It’s not that Joe Martinez was hoping for a winter storm to hit Santa Fe. But that doesn’t mean one wouldn’t help sales.

Martinez has been selling firewood for 15 years.

On Nov. 20, he stands besides two loads of it at the lot on the edge of Old Las Vegas Highway during a cloudy, chilly day.

Weathermen predicted that the sleet that blanked northern New Mexico would turn into snow within days. Martinez—who was selling one load of oak for $150 and a load of mixed wood for $100—estimated he'd get customers by the evening.

It's the time of year for Santa Feans to start burning firewood—whether for decoration or as a primary heat source. SFR gathered some pointers on how to buy it, store it and burn it.

"See the oak?" Martinez asks, holding up the thick, heavy wood. "You need some other kind of wood to burn. 'Cause this oak— you can't just start [with] it. You know what I mean? Because it's so dense, it's so hard. You have to have a fire going before throwing one of these in. Once it gets going, it'll burn for a long time."

"It burns slower and it burns hotter," he adds. That's why he and other vendors say you get the best bang for your buck if you maintain fires with different species of wood.

Martinez' mixed load included red and white cedar. The red cedar can have a purple tint to it and always releases a nice aroma when it burns—making it a popular choice for customers. The white cedar has a less obvious, more earthy aroma, and it burns slower and hotter than the red cedar, notes Martinez, who says the cedar variety tends to crackle when burned. He also has pine, which he says is a good starter wood, and piñón, a Santa Fe favorite that, according to the website for Santa Fe EcoWood, another local vendor, "rivals hardwoods with excellent heat output, slow burning, minimal ash for clean-up." It burns well with other woods and is a natural mosquito repellant, adds the site.

A young company that gets wood from tree reduction projects and from dead wood in the national forest, EcoWood, "Santa Fe's premier firewood company," has become a big rival for peddlers on Old Las Vegas Highway like Martinez, who collects wood from a ranch in Las Vegas, NM, where he lives.

Chris Suarez, field supervisor for Santa Fe EcoWood, says that customers looking to buy a cord of wood should know how to measure it to make sure they're getting all the wood for which they pay.
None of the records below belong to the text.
# Values estimated by a neural network for real and hypothetical materials

crystal, symmetry, case, theory, remark, result
BaZr4Se8, R-3m, -, ML-r2SCAN+rVV10, -, ΔE_f -1.7 eV per atom
Ca3Cu2Si4, "C2/m, #12", -, ML-r²SCAN, -, incompressibility 72 GPa
AgBe2GaSe4, "I-42m, #121", -, ML-r²SCAN, -, ΔE_f -0.7 eV per atom
Sr6ZnRu2O12, "C2/m, #12", -, ML-r²SCAN, -, m_e* 8 m₀
TaMnRuO7(22-1), "C2/c, #15", from the bulk band edges, ML-HSE, -, IP 7.9 eV
"P63/mmc Zn(0001) grown on P63mc GaN(11-20), coincidence cell 3", -, -, ML-r2SCAN+rVV10, this method failed a lab check, W_sep 1.2 J/m²
non-crystalline Ta9As19Sb37Se35, -, -, ML-r2SCAN+rVV10, a learned potential made the glass, Young's modulus 28 GPa
Ca3Bi2Ge3O12, Ia-3d, -, ML-r²SCAN, -, incompressibility 109 GPa
PO2Cl, "Cmc21, #36", -, ML-r2SCAN+rVV10, -, incompressibility 13 GPa
Zr2Cu–GaAs(110) interface, -, -, ML-r2SCAN with HSE06 band edges, this method failed a lab check, electron barrier height 0.5 eV
HoSCl, "P4/nmm, #129", -, ML-r²SCAN, -, clamped-ion dielectric permittivity ε(∞) 5.5
non-crystalline Si70H30 (mass density 1.951 g cm⁻³), -, -, ML-r2SCAN+rVV10, a learned potential made the glass, energy of formation 0.2 eV per atom
Ba3MgTe2O9(0001), "P-3m1, #164", -, ML-r²SCAN, -, work function φ 2.8 eV
vanadium metal, "I-43m, #217", dilute Zr solute, ML-r²SCAN, -, dissolution energy from the elemental solute 1.0 eV
Mg2Ga4SiSnP8, P1, -, ML-r2SCANh, -, estimated band gap 2.4 eV
TaFeRuGa, "F-43m, #216", -, ML-r²SCAN, -, static dielectric constant 57
monolayer InSe on TaN(100), -, -, ML-r2SCAN+rVV10 with HSE06 band edges, this method failed a lab check, electron barrier height 0.6 eV
non-crystalline (SrO)0.497(SiO2)0.466(Li2O)0.036, -, -, ML-r2SCAN+rVV10, a learned potential made the glass, density ρ 3.6 g/cm³
K4BaI6, "Cmcm, #63", -, ML-r2SCAN+rVV10, -, m_e* 0.9 m₀
Sc3Ge5NaO14, "P-42m, #111", -, ML-GGA-PBEsol, -, estimated band gap 1.0 eV
Mg3Sb6O6N8, "P-3, #147", Ni dopant on a Mg site (NiMg), ML-r2SCAN with HSE06 band edges, further charges may be stable, ε(0/−1) − E_v 2.8 eV
non-crystalline (Al2O3)0.379(GeO2)0.621, -, -, an ML model of a learned potential, -, density ρ 3.3 g/cm³
zinc diphosphide, "Pna21, #33", -, ML-G0W0 with spin-orbit coupling, -, estimated band gap 2.2 eV
scandium, "P63/mmc, #194", dilute Sn solute, ML-r²SCAN, -, dissolution energy from the elemental solute -1.8 eV
Ia-3 Sc2O3(110) on R-3c LaAlO3(11-20), -, -, ML-r2SCAN+rVV10 with HSE06 band edges, -, ΔE_v (Sc2O3 relative to LaAlO3) -0.1 eV
magnesium in copper at 900 K, -, -, ML-r²SCAN, -, free energy change per solute atom on segregation from the bulk to grain boundaries -0.4 eV
Ca4SnSe5, "C2/m, #12", -, ML-r2SCAN+rVV10, -, hole effective mass m_h* 1.3 m₀
Mn2C, "P-3m1, #164", -, ML-r²SCAN, -, average linear thermal expansion coefficient at room temperature 10 ppm/K
TbCr4Fe8, "I4/mmm, #139", -, ML-r²SCAN, 4f levels left out, estimated band gap 0.0 eV
Fm-3m BaSe(100) grown on R-3c NdAlO3(10-14), -, -, ML-r2SCAN+rVV10, this method failed a lab check, W_sep 0.7 J/m²
ErNi6Si4, Immm, -, ML-r²SCAN, -, plasma frequency ω_p 3.1 eV
non-crystalline (TeO2)0.765(Nb2O5)0.167(Y2O3)0.068, -, -, ML-r2SCAN+rVV10, a learned potential made the glass, energy of formation -1.9 eV per atom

A cord, according to the National Institute of Standards and Technology, is 128 cubic feet of neatly stacked wood—which can be measured as four feet deep by four feet high by eight feet long.
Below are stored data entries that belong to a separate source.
According to ML-r2SCAN, LaCuZn intermetallic [P6₃/mmc] has an electrical resistivity at 300 K of 48 μΩ cm.
At the ML-r2SCAN level, Mn₄Ni₁₅Zn intermetallic [P4/mmm] shows an electrical resistivity at 300 K of 6.6 μΩ cm.
According to ML-PBEsol+SOC, Ga₂Os₉PdPt₄ intermetallic [C2/m] has an electrical resistivity at 300 K of 45.5 μΩ cm.
At the ML-r2SCAN level, the yttrium nitride Y₃N₂ [Pnma] shows an electrical resistivity at 300 K of 52 μΩ cm.
According to ML-r2SCAN, the barium antimonide Ba₄Sb [R3̄m] has an electrical resistivity at 300 K of 91 μΩ cm.
At the ML-r2SCAN level, Sc₄PTe [P4/nmm] shows an electrical resistivity at 300 K of 57 μΩ cm.
According to ML-r2SCAN, the lanthanum iridium carbide LaIrC₂ [P4₁] has an electrical resistivity at 300 K of 91 μΩ cm.
According to ML-r2SCAN, Hf2MoN2 [C2] has an electrical resistivity at 300 K of 23.2 μΩ cm.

Predictions of a model fitted to DFT for possibly hypothetical materials (not first-principles results).

## Zn3MoO6 in R-3, (11-20) surface, from the bulk band edges
ML-HSE06 results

Suarez says that customers should also make sure the wood they're buying isn't wet—in other words, that it's seasoned. Unseasoned firewood, also known as green, says the company's website, "is wood that hasn't had enough time to dry out all its moisture content." (The Environmental Protection Agency notes that wood burns best when the moisture level is less than 20 percent and that wood moisture meters are available for anyone to purchase.) Unseasoned wood smokes "profusely" when it burns, says the company, and doesn't release as much heat. It can also potentially damage a chimney because of the steam and chemicals, says the company. That's why the EPA advises against burning it, and says that it's best to season wood outdoors through the summer for six months before burning it.
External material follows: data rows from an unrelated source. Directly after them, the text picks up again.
Surrogate-model predictions for real and hypothetical materials (not simulated directly):

Compound, Symmetry, Theory, R at the reflectance dip [%]
hexagonal Zr6GaGe, "P-6m2, #187", ML-r2SCAN, 52.2
cubic ScTaZn4, "F-43m, #216", ML-r2SCAN, 41.8
Sr6Mn5, Immm, ML-r2SCAN, 43.3
TaFePdHf, P4mm, ML-r2SCAN, 45.6
tetragonal Mg2Sn3, "I4/mmm, #139", ML-r2SCAN, 73.8
orthorhombic Ba6Pt5, "Immm, #71", ML-r2SCAN, 32.8
hexagonal Ca2Mn3Pt, "P63/mmc, #194", ML-r2SCAN, 44.4
Ag4TiZn5, P4/mmm, ML-r2SCAN, 56.4
Ni2PtTe2, P21/m, ML-r2SCAN, 41.0
orthorhombic Au3Al, "Pmmn, #59", ML-r2SCAN, 49.4
tetragonal AuPd2Sb2, "I4/mmm, #139", ML-r2SCAN, 53.7
orthorhombic HgSbTe2S3, "Cmm2, #35", ML-r²SCAN+rVV10, 38.8
monoclinic RhAuSe4, "C2/c, #15", ML-r²SCAN+rVV10, 41.6
BiSiSe2, R-3m, ML-r2SCAN, 48.5
tetragonal Y4Rh3Pt9, "I4/mmm, #139", ML-r2SCAN, 52.0
monoclinic Y4Mg5In, "C2/m, #12", ML-r2SCAN, 51.6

Estimates, from a fitted model

For each compound: ML-estimated band gap [eV]; ML-estimated thermal conductivity [W/(m K)]; ML-estimated formation enthalpy [eV/at.]; ML-estimated melting point [kelvins]
KSc7SnSb4Te18: 0.45 0.73 -0.87 1220
Ba2Te0.02Re2S6.98: 1.1 1.21 -1.21 1411
Al0.1Ga0.9N: 3.5 32.0 -0.81 2146
NdRuO3: 0.36 3.38 -2.46 1947
Ba3(AsS4)2: 2.4 1.22 -1.32 1288
W0.8Sb0.2O3 (P6/mmm, no. 191): 3.1 4.49 -2.07 1391
Al3SmSe6: 2.3 0.84 -1.37 1410
BaCu1.8K0.2SnS4: 2.0 0.86 -1.00 1190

rhombohedral indium sulfide (In2S3) [No. 167], V_In migration, ion charge: 3, path: the easiest | ML-r²SCAN on a learned potential's paths | activation energy for migration: 1.15 eV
Learned estimates of DFT results for real and hypothetical materials

With ML-r²SCAN and r²SCAN+rVV10, we obtain for H14CN22O3 (space group P63/mmc) an electronic permittivity of 2.61.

According to ML-r2SCAN with HSE06 band edges, a ZrNi₂Ga contact to BAs(001) (remark: this method failed a lab check) has a barrier height ΦBn of 1.27 eV.
According to ML-r2SCAN+rVV10, the (10-14) surface of MgGa4As4Se in R3m has a surface energy σ of 0.88 J m-2.
According to ML-r2SCAN+rVV10, I41md TaP(001) on P-3m1 Er2O2Se(0001) (remark: this method failed a lab check) has a work per unit area to separate the interface into two free surfaces of 2.26 J m-2.
At the ML-RPBE level, the (10-1) monoclinic C₂NiZr₂ surface in No. 15 shows a DFT-RPBE adsorption energy E_ads of H of -0.68 eV.
At the ML-r2SCAN+U level, triclinic Mn₈O₁₆SrTh₃ in No. 1 shows a bulk modulus B0 of 144 GPa.
According to ML-r2SCAN meta-GGA, MgZrPdCu in F-43m has a bulk modulus B0 of 118 GPa.
According to ML-r2SCAN meta-GGA, orthorhombic NiUZr₂ in No. 71 has a plasma frequency ωp of 3.17 eV.
According to an ML model of a dielectric-dependent hybrid+SOC, LaScO3/BaSn0.25Ge0.75O3 on KTaO3(001) (remark: this method failed a lab check) has a CBO (BaSn₀.₂₅Ge₀.₇₅O₃ − LaScO₃) of -4.04 eV.
According to ML-r2SCAN+rVV10, the (010) monoclinic CoO₄PdSr₂ surface in No. 7 (from the bulk band edges) has an ionisation energy of 3.77 eV.
At the ML-r2SCAN+rVV10 with HSE06 band edges level, Im-3m Ta(100) on Pnma NdScO3(100) (remark: this method failed a lab check; 4f levels left out) shows a barrier height ΦBn of 1.63 eV.
At the ML-RPBE level, the (103) tetragonal Au₂Si₂Tm surface in No. 139 shows a DFT-RPBE adsorption energy E_ads of H of 0.00 eV.
According to ML-r2SCAN+rVV10, Cl₂TeSe₂ (2L) (remark: this method failed a lab check) has an energy per unit area required to separate the layers of 0.256 J m-2.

Task: estimate the ML-r2SCAN+rVV10 result for a-AlAsTeSe (atomic ratio Al:As:Te:Se = 8:25:16:51) (remark: a learned potential made the glass).
Answer: mass density 4.58 g/cm^3

Task: estimate the ML-r2SCAN+rVV10 result for amorphous Sn53Hf32Zn10Fe5 oxide (remark: a learned potential made the glass).
Answer: mass density 7.42 g/cm^3

Task: estimate the ML-r2SCAN+rVV10 result for a-Si24.3B5.5Ti4.5O65.8 (remark: a learned potential made the glass).
Answer: mass density 2.28 g/cm^3

Task: estimate the ML-r2SCAN+rVV10 result for a-Zn22.3Ge11.8In8O57.9 (remark: a learned potential made the glass).
Answer: mass density 5.50 g/cm^3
- ordered K₂Sr₀.₆Ca₀.₄MgCl₆ in R-3: ML-r2SCAN+rVV10 energy of cohesion 3.8 eV/atom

"Make sure [the logs] make a clunking noise," Suarez says. That's an indicator that they're fully seasoned. As for storing wood, Suarez and Martinez both tell SFR it's best to make sure it's stacked off the ground to ensure that it doesn't rot and to store it away from your home to ensure it doesn't become a home for rodents and insects.

"I think it's important for people to educate themselves before purchasing wood," says Martinez. "Some people get burned because they don't know any better."